▶ [AIM OF THE TASK]:
Lift out each line of the data that holds "Debye".

---- DATA EXCERPTS

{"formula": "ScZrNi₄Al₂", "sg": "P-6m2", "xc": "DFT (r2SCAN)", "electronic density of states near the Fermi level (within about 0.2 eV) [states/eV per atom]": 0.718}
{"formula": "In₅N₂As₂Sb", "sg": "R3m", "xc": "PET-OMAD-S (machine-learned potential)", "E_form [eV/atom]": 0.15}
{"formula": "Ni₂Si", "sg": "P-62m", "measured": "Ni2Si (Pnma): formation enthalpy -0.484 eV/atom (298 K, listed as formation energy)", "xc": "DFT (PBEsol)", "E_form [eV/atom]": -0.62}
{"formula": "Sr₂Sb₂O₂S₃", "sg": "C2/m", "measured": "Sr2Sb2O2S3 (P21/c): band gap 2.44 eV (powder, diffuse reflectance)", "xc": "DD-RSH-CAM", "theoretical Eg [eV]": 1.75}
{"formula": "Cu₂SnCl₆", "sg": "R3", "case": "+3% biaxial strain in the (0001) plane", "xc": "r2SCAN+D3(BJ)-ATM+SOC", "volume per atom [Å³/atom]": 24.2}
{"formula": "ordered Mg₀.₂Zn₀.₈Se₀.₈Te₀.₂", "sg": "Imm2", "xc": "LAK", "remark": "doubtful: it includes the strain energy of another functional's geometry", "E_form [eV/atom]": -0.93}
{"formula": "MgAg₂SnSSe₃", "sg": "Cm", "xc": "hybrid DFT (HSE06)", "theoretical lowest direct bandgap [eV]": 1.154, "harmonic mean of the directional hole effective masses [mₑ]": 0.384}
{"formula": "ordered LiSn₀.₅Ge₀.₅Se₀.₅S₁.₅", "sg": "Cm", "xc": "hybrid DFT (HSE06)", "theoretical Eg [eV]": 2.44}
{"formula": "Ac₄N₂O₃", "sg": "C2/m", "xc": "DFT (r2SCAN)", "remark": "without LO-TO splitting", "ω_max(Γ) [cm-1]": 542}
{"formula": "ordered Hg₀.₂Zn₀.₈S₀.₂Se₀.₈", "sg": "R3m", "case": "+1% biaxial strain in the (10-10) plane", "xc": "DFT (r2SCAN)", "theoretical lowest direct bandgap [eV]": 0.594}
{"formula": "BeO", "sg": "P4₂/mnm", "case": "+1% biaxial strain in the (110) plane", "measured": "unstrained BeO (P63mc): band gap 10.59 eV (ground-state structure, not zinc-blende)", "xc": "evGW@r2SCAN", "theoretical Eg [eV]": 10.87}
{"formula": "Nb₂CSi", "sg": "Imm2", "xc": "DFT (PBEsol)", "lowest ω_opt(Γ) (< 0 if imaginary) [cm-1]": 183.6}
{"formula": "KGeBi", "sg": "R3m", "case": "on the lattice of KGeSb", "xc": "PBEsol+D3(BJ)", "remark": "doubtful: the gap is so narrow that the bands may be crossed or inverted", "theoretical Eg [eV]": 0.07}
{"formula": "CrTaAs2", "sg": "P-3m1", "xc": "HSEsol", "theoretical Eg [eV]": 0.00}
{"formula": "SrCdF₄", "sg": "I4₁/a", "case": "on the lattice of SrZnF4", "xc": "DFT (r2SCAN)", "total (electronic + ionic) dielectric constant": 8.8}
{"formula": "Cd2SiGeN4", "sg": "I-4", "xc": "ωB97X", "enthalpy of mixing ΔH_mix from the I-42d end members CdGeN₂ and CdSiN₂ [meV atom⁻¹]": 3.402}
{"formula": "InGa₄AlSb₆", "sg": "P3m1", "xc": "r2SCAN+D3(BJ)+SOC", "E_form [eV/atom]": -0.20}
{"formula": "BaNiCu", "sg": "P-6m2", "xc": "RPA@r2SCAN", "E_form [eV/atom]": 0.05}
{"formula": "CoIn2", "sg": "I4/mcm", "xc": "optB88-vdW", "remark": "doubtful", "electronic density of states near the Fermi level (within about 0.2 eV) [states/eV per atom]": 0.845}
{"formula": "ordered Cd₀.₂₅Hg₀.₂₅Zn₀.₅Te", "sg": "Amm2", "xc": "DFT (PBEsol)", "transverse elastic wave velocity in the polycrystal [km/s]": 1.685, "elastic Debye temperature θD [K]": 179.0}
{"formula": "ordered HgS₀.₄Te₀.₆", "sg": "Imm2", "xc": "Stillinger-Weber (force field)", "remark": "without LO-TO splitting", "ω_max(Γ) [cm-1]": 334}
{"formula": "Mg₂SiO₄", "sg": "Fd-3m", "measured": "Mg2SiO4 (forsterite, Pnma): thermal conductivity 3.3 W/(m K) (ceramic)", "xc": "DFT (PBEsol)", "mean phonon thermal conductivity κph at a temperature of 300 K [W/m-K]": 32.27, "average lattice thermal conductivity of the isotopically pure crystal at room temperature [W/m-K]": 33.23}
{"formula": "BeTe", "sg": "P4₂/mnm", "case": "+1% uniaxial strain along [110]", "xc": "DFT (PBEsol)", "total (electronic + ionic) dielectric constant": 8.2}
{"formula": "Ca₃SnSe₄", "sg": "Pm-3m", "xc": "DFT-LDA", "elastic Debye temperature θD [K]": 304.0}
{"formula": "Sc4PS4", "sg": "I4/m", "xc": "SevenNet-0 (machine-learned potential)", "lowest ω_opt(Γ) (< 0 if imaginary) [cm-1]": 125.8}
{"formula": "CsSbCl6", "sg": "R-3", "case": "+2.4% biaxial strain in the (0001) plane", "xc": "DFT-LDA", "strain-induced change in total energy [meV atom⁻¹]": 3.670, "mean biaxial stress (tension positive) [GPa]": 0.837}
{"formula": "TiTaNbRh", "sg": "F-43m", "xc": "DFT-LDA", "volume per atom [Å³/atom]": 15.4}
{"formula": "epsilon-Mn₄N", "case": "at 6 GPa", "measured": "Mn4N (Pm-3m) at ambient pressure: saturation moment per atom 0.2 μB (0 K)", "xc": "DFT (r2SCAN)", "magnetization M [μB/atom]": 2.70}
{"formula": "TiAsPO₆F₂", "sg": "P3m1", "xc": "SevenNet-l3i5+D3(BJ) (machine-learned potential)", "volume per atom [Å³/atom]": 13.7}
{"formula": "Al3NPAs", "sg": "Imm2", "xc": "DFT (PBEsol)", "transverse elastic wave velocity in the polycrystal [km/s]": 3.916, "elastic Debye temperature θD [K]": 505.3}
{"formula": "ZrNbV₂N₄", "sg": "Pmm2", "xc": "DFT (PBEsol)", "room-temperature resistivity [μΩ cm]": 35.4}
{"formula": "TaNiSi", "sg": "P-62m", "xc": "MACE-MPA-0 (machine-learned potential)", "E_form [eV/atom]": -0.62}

--------

▶ [ANSWER TO THIS EXERCISE]:
{"formula": "ordered Cd₀.₂₅Hg₀.₂₅Zn₀.₅Te", "sg": "Amm2", "xc": "DFT (PBEsol)", "transverse elastic wave velocity in the polycrystal [km/s]": 1.685, "elastic Debye temperature θD [K]": 179.0}
{"formula": "Ca₃SnSe₄", "sg": "Pm-3m", "xc": "DFT-LDA", "elastic Debye temperature θD [K]": 304.0}
{"formula": "Al3NPAs", "sg": "Imm2", "xc": "DFT (PBEsol)", "transverse elastic wave velocity in the polycrystal [km/s]": 3.916, "elastic Debye temperature θD [K]": 505.3}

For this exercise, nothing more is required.